- YOUR ASSIGNMENT: According to the registration rights text, who selects the Underwriters that will administer an Underwritten Offering?

- STUDY TEXT:
══════════

The Holders of Registrable Securities covered by a Shelf Registration
Statement who desire to do so may sell such Registrable Securities in an
Underwritten Offering. In any such Underwritten Offering, the investment banker
or investment bankers and manager or managers (the "Underwriters") that will
administer the offering will be selected by the Majority Holders of the
Registrable Securities included in such offering.
4. Participation of Broker-Dealers in Exchange Offer.
(a) The Staff of the SEC has taken the position that any broker-dealer that
receives Exchange Securities for its own account in the Exchange Offer in
exchange for Securities that were acquired by such broker-dealer as a result of
market-making or other trading activities (a "Participating Broker-Dealer"), may
be deemed to be an "underwriter" within the meaning of the 1933 Act and must
deliver a prospectus meeting the requirements of the 1933 Act in connection with
any resale of such Exchange Securities.

══════════

- DATASET RECORDS:
Ru 1.348 5.45 8.126
Ru 4.045 5.45 8.126
Ru 6.742 5.45 8.126
Ru 9.439 5.45 8.126
Ru -2.697 7.786 8.126
Ru 0 7.786 8.126
Ru 2.697 7.786 8.126
Ru 5.394 7.786 8.126
Ru 8.091 7.786 8.126
Ru -4.046 10.121 8.126
Ru -1.349 10.121 8.126
Ru 1.348 10.121 8.126
Ru 4.045 10.121 8.126
Ru 6.742 10.121 8.126
Ru -1.344 3.893 10.247
Ru 1.356 3.897 10.24
Ru 4.043 3.895 10.241
Ru 2.706 6.222 10.245
Ru 5.397 6.227 10.238
Ru -1.353 8.569 10.247
Ru 1.351 8.573 10.247
Ru 0.011 10.913 10.243
Ru 2.714 10.904 10.226
Ru 0.002 1.553 10.255
Ru 2.692 1.555 10.252
Ru 5.392 1.563 10.253
Ru 8.099 1.551 10.263
Ru 10.787 1.552 10.253
Ru 6.747 3.893 10.252
Ru 9.439 3.898 10.256
Ru -2.71 6.228 10.251
Ru 0.007 6.219 10.258
Ru 8.092 6.241 10.261
Ru -4.053 8.56 10.257
Ru 4.044 8.558 10.274
Ru 6.743 8.566 10.281
Ru -5.399 10.901 10.253
Ru -2.704 10.905 10.251
Ru 5.382 10.904 10.259
Ru 1.326 0.812 12.297
Ru 4.029 0.813 12.291
Ru 6.693 0.781 12.297
Ru 12.161 0.777 12.292
Ru 0.008 3.089 12.285
Ru 2.702 3.087 12.277
Ru 5.379 3.102 12.266
Ru 8.09 3.11 12.322
Ru 10.84 3.106 12.276
Ru -1.332 5.433 12.271
Ru 6.748 5.425 12.277
Ru -2.655 7.78 12.297
Ru -0.013 7.79 12.252
Ru 2.672 7.807 12.305
Ru 5.373 7.771 12.328
Ru -4.033 10.141 12.301
Ru -1.353 10.133 12.26
Ru 1.306 10.101 12.319
Ru 4.064 10.131 12.291
Ru 6.692 10.153 12.315
Ru 4.091 5.376 12.432
Ru 9.478 5.425 12.352
Ru 1.3 5.455 12.365
Ru 8.066 7.821 12.425
Ru 9.497 0.806 12.467
O 6.768 0.641 14.409
C 4.808 5.814 14.43
C 2.318 6.234 14.449
O 2.567 7.547 14.404
O -2.769 7.727 14.416
C 8.187 8.995 14.446
H 6.62 10.547 14.444
C 1.04 11.456 14.446
C 9.398 1.715 14.462
O 8.3 2.621 14.514
H 6.875 5.097 14.53
C 3.462 5.343 14.518
C 9.795 5.532 14.518
C 0.988 5.746 14.546
C -3.854 6.95 14.467
O 5.042 7.215 14.525
H -3.379 9.09 14.544
O -4.138 9.783 14.46
C 0.782 10.055 14.454
C 9.124 0.315 14.562
H 7.498 2.002 14.58
H 4.099 7.594 14.594
C 8.337 7.589 14.577
H 4.086 0.238 14.73
H 1.586 0.481 14.664
H 11.019 3.159 14.654
H -0.249 9.792 14.709
H -2.691 5.239 14.837
H 0.232 6.48 14.822
H 3.292 4.346 14.91
H 1.525 9.397 14.893
H 0.852 4.76 14.979
H 9.003 4.954 14.984
H 7.52 7.036 15.018
H 3.142 11.344 14.983
H 5.645 3.962 15.082
C 5.91 5.021 15.063
C 7.026 9.712 15.058
H 11.389 1.529 15.208
C 10.599 2.28 15.161
C 3.593 1.011 15.32
C 2.179 1.133 15.308
H 6.216 9.021 15.271
H 7.372 10.201 15.977
C 1.539 2.117 16.102
H 0.46 2.223 16.07
H 6.083 5.369 16.09
C 4.354 1.798 16.216
H 10.318 2.593 16.174
H 5.422 1.632 16.276
C 2.306 2.876 17.013
C 3.723 2.732 17.075
H -4.148 9.597 17.253
Ru 2.791 0.752 17.392
H 1.81 3.559 17.692
H 4.303 3.314 17.778
H -1.891 10.551 17.802
C -4.021 10.386 17.988
H -6.154 10.845 18.274
C -2.748 10.925 18.359
C -5.131 11.082 18.546
C 1.977 0.51 19.379
H 1.167 1.176 19.671
H 5.172 0.242 19.837
C -2.465 11.294 19.801
C 3.078 0.354 20.409
H -2.229 10.389 20.376
H 3.376 1.343 20.764
H -4.051 11.496 21.286

A slab (C27H35O6Ru101), relaxed in r2SCAN+rVV10 with the first 50 atoms held:
169
Lattice="13.485 0 0 -6.7425 11.6784 0 0 0 27.5" pbc="T T F"
Ru 0 1.557 6
Ru 2.697 1.557 6
Ru 5.394 1.557 6
Ru 8.091 1.557 6
Ru 10.788 1.557 6
Ru -1.349 3.893 6
Ru 1.348 3.893 6
Ru 4.045 3.893 6
Ru 6.742 3.893 6
Ru 9.439 3.893 6
Ru -2.697 6.229 6
Ru 0 6.229 6
Ru 2.697 6.229 6
Ru 5.394 6.229 6
Ru 8.091 6.229 6
Ru -4.046 8.564 6
Ru -1.349 8.564 6
Ru 1.348 8.564 6
Ru 4.045 8.564 6
Ru 6.742 8.564 6
Ru -5.394 10.9 6
Ru -2.697 10.9 6
Ru 0 10.9 6
Ru 2.697 10.9 6
Ru 5.394 10.9 6
Ru 1.348 0.779 8.126
Ru 4.045 0.779 8.126
Ru 6.742 0.779 8.126
Ru 9.439 0.779 8.126
Ru 12.136 0.779 8.126
Ru 0 3.114 8.126
Ru 2.697 3.114 8.126
Ru 5.394 3.114 8.126
Ru 8.091 3.114 8.126
Ru 10.788 3.114 8.126
Ru -1.349 5.45 8.126
Ru 1.348 5.45 8.126
Ru 4.045 5.45 8.126
Ru 6.742 5.45 8.126
Ru 9.439 5.45 8.126
Ru -2.697 7.786 8.126
Ru 0 7.786 8.126
Ru 2.697 7.786 8.126
Ru 5.394 7.786 8.126
Ru 8.091 7.786 8.126
Ru -4.046 10.121 8.126
Ru -1.349 10.121 8.126
Ru 1.348 10.121 8.126
Ru 4.045 10.121 8.126
Ru 6.742 10.121 8.126
Ru 2.683 1.562 10.241
Ru 5.384 1.563 10.244
Ru 1.344 3.892 10.221
Ru 4.043 3.907 10.242
Ru 6.75 3.891 10.248
Ru -2.713 6.228 10.244
Ru 5.402 6.226 10.233
Ru -1.352 8.566 10.243
Ru 1.351 8.578 10.239
Ru -5.396 10.888 10.241
Ru -2.707 10.901 10.248
Ru 0.013 10.908 10.235
Ru 2.714 10.902 10.224
Ru 8.101 1.547 10.259
Ru 0.005 1.58 10.277
Ru 10.793 1.55 10.252
Ru -1.338 3.884 10.253
Ru 9.438 3.891 10.261
Ru 0.011 6.205 10.253
Ru 2.708 6.22 10.251
Ru 8.087 6.239 10.252
Ru -4.047 8.553 10.254
Ru 4.048 8.562 10.266
Ru 6.751 8.568 10.264
Ru 5.387 10.907 10.27
Ru -0.004 7.767 12.245
Ru 12.139 0.747 12.306
Ru 1.361 0.768 12.32
Ru 4.015 0.814 12.277
Ru 6.67 0.775 12.273
Ru 2.695 3.106 12.28
Ru 5.368 3.106 12.26
Ru 8.082 3.096 12.319
Ru 10.781 3.082 12.291
Ru 6.749 5.421 12.274
Ru 9.463 5.414 12.344
Ru -1.326 5.468 12.284
Ru -2.646 7.753 12.285
Ru 2.693 7.832 12.289
Ru 5.398 7.784 12.307
Ru -4.032 10.127 12.308
Ru -1.357 10.133 12.256
Ru 1.292 10.103 12.31
Ru 4.078 10.141 12.288
Ru 6.714 10.151 12.285
Ru 4.097 5.393 12.442
Ru 1.323 5.489 12.351
Ru 8.067 7.837 12.434
Ru 9.477 0.798 12.481
Ru 0.083 3.03 12.702
H -1.364 3.936 13.261
O 6.613 0.587 14.37
C 4.901 5.884 14.419
C 2.46 6.466 14.444
O -2.732 7.629 14.404
O 2.763 7.76 14.413
C 0.603 9.996 14.402
C 0.876 11.394 14.417
H -0.246 0.573 14.536
C 9.215 1.652 14.499
Ru 1.975 2.081 14.486
O 8.127 2.566 14.503
H 6.934 5.078 14.528
C 3.535 5.503 14.539
C 9.777 5.453 14.52
C 1.111 6.037 14.475
C -3.828 6.867 14.457
O 5.181 7.277 14.474
C 8.223 8.916 14.46
H -3.342 9.011 14.526
O -4.095 9.703 14.459
C 8.956 0.251 14.554
H 7.319 1.957 14.551
C 8.373 7.512 14.564
H 4.249 7.7 14.568
H -0.443 9.747 14.621
C -0.022 2.694 14.744
H 0.378 6.799 14.749
H 6.87 10.563 14.746
H 3.784 0.044 14.757
H 4.487 2.423 14.85
H 10.714 3.144 14.833
H -2.725 5.123 14.834
H 3.277 4.526 14.932
H 1.323 9.323 14.858
H 8.963 4.902 14.98
H 0.962 5.081 14.951
H 7.56 6.963 15.012
H 2.967 11.286 14.996
H 5.678 4.026 15.142
C 5.976 5.07 15.074
C 0.102 1.353 15.222
H 6.232 8.976 15.233
C 7.117 9.6 15.192
H 11.182 1.509 15.265
C 10.356 2.21 15.263
H -0.841 4.641 15.349
C 3.51 0.651 15.615
C 3.878 2.022 15.659
C -0.477 3.691 15.721
H 6.175 5.453 16.084
H 7.462 9.803 16.213
H 10.046 2.426 16.294
C -0.137 1.012 16.677
C 3.131 0.004 16.809
H 12.327 0.609 16.753
H -3.825 10.621 16.778
C 3.78 2.722 16.891
H 4.07 3.765 16.941
H 0.523 0.205 16.999
C -0.524 3.46 17.041
C 0 2.2 17.634
H -0.9 4.234 17.704
H 1.059 2.347 17.873
C 3.088 0.69 18.003
C 3.397 2.063 18.038
H -0.493 1.978 18.584
H 2.82 0.175 18.918
H 3.357 2.6 18.979

A slab (C27H35O6Ru101), relaxed in r2SCAN+rVV10 with the first 50 atoms held:
169
Lattice="13.485 0 0 -6.7425 11.6784 0 0 0 27.5" pbc="T T F"
Ru 0 1.557 6
Ru 2.697 1.557 6
Ru 5.394 1.557 6
Ru 8.091 1.557 6
Ru 10.788 1.557 6
Ru -1.349 3.893 6
Ru 1.348 3.893 6
Ru 4.045 3.893 6
Ru 6.742 3.893 6
Ru 9.439 3.893 6
Ru -2.697 6.229 6
Ru 0 6.229 6
Ru 2.697 6.229 6
Ru 5.394 6.229 6
Ru 8.091 6.229 6
Ru -4.046 8.564 6
Ru -1.349 8.564 6
Ru 1.348 8.564 6
Ru 4.045 8.564 6
Ru 6.742 8.564 6
Ru -5.394 10.9 6
Ru -2.697 10.9 6
Ru 0 10.9 6
Ru 2.697 10.9 6
Ru 5.394 10.9 6
Ru 1.348 0.779 8.126
Ru 4.045 0.779 8.126
Ru 6.742 0.779 8.126
Ru 9.439 0.779 8.126
Ru 12.136 0.779 8.126
Ru 0 3.114 8.126
Ru 2.697 3.114 8.126
Ru 5.394 3.114 8.126
Ru 8.091 3.114 8.126
Ru 10.788 3.114 8.126
Ru -1.349 5.45 8.126
Ru 1.348 5.45 8.126
Ru 4.045 5.45 8.126
Ru 6.742 5.45 8.126
Ru 9.439 5.45 8.126
Ru -2.697 7.786 8.126
Ru 0 7.786 8.126
Ru 2.697 7.786 8.126
Ru 5.394 7.786 8.126
Ru 8.091 7.786 8.126
Ru -4.046 10.121 8.126
Ru -1.349 10.121 8.126
Ru 1.348 10.121 8.126
Ru 4.045 10.121 8.126
Ru 6.742 10.121 8.126
Ru 2.686 1.564 10.248
Ru 5.381 1.561 10.247
Ru 10.792 1.551 10.247
Ru -1.333 3.882 10.25
Ru 1.34 3.888 10.223
Ru 4.05 3.909 10.239
Ru 6.753 3.891 10.249
Ru -2.71 6.226 10.245
Ru 5.401 6.225 10.232
Ru -1.351 8.565 10.245
Ru 1.35 8.577 10.24
Ru -5.394 10.883 10.235
Ru 0.012 10.91 10.238
Ru 2.714 10.902 10.222
Ru 8.1 1.547 10.258
Ru 0.009 1.578 10.265
Ru 9.44 3.891 10.261
Ru 0.011 6.206 10.255
Ru 2.706 6.218 10.25
Ru 8.088 6.238 10.253
Ru -4.043 8.551 10.251
Ru 4.05 8.562 10.265
Ru 6.751 8.566 10.266
Ru -2.705 10.908 10.251
Ru 5.388 10.906 10.267
Ru -0.006 7.771 12.249
Ru 1.335 0.745 12.317
Ru 4.013 0.818 12.297
Ru 6.668 0.778 12.276
Ru 12.135 0.761 12.299
Ru 5.369 3.107 12.261
Ru 8.093 3.096 12.318
Ru 10.793 3.079 12.289
Ru 2.698 3.163 12.294
Ru 6.746 5.419 12.275
Ru 9.463 5.416 12.348
Ru -1.322 5.456 12.286
Ru -2.644 7.75 12.287
Ru 2.692 7.831 12.288
Ru 5.395 7.781 12.305
Ru -4.032 10.128 12.297
Ru -1.36 10.141 12.259
Ru 1.294 10.104 12.308
Ru 4.076 10.149 12.286
Ru 6.715 10.154 12.298
Ru 4.094 5.391 12.448
Ru 1.318 5.487 12.356
Ru 8.072 7.819 12.415
Ru 9.481 0.796 12.486
Ru 0.102 2.999 12.813
H -1.369 3.929 13.281
O 6.63 0.599 14.374
Ru 2.043 1.901 14.382
C 4.899 5.892 14.422
C 2.463 6.483 14.445
O -2.765 7.657 14.411
O 2.772 7.775 14.415
C 8.197 8.948 14.436
O -4.12 9.721 14.448
C 0.605 10.003 14.399
H 6.508 10.378 14.412
C 0.887 11.401 14.416
C 9.241 1.649 14.505
O 8.157 2.569 14.508
H 6.93 5.08 14.52
C 3.533 5.513 14.545
C 9.746 5.479 14.525
C 1.109 6.065 14.47
C -3.862 6.895 14.46
O 5.184 7.284 14.476
H -3.37 9.014 14.519
C 8.971 0.249 14.555
H 7.346 1.964 14.556
C 8.339 7.545 14.562
H 4.251 7.711 14.567
H -0.443 9.763 14.617
H 0.382 6.835 14.738
H -0.029 0.552 14.815
H 4.611 2.313 14.84
C 0.004 2.687 14.828
H -2.758 5.152 14.849
H -2.817 11.618 14.792
H 10.738 3.138 14.871
H 3.273 4.535 14.934
H 1.32 9.327 14.86
H 8.932 4.927 14.983
H 0.949 5.116 14.958
H 7.519 6.998 15
H 2.977 11.277 14.996
H 5.673 4.032 15.139
C 5.975 5.075 15.071
C 7.043 9.658 15.067
H 11.21 1.496 15.278
C 10.38 2.196 15.284
H -0.867 4.646 15.293
C 0.202 1.417 15.434
H 6.304 8.943 15.415
C 3.653 0.555 15.643
C 4.007 1.923 15.654
C -0.459 3.747 15.737
H 7.421 10.26 15.898
H 6.183 5.457 16.08
H 10.062 2.393 16.316
H -3.756 10.559 16.811
C -3.53 11.619 16.826
C -0.059 1.195 16.905
C 3.853 2.656 16.851
H 4.13 3.704 16.883
H 12.39 0.835 17.003
C -0.467 3.638 17.074
H 0.574 0.394 17.295
H -0.854 4.458 17.673
C 0.108 2.449 17.758
H 1.175 2.631 17.929
C 3.127 0.658 18.002
C 3.436 2.025 18.007
H -0.339 2.305 18.746
H 2.819 0.17 18.92
H 3.368 2.589 18.931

══════════

- YOUR SOLUTION: The Majority Holders of the Registrable Securities included in such offering.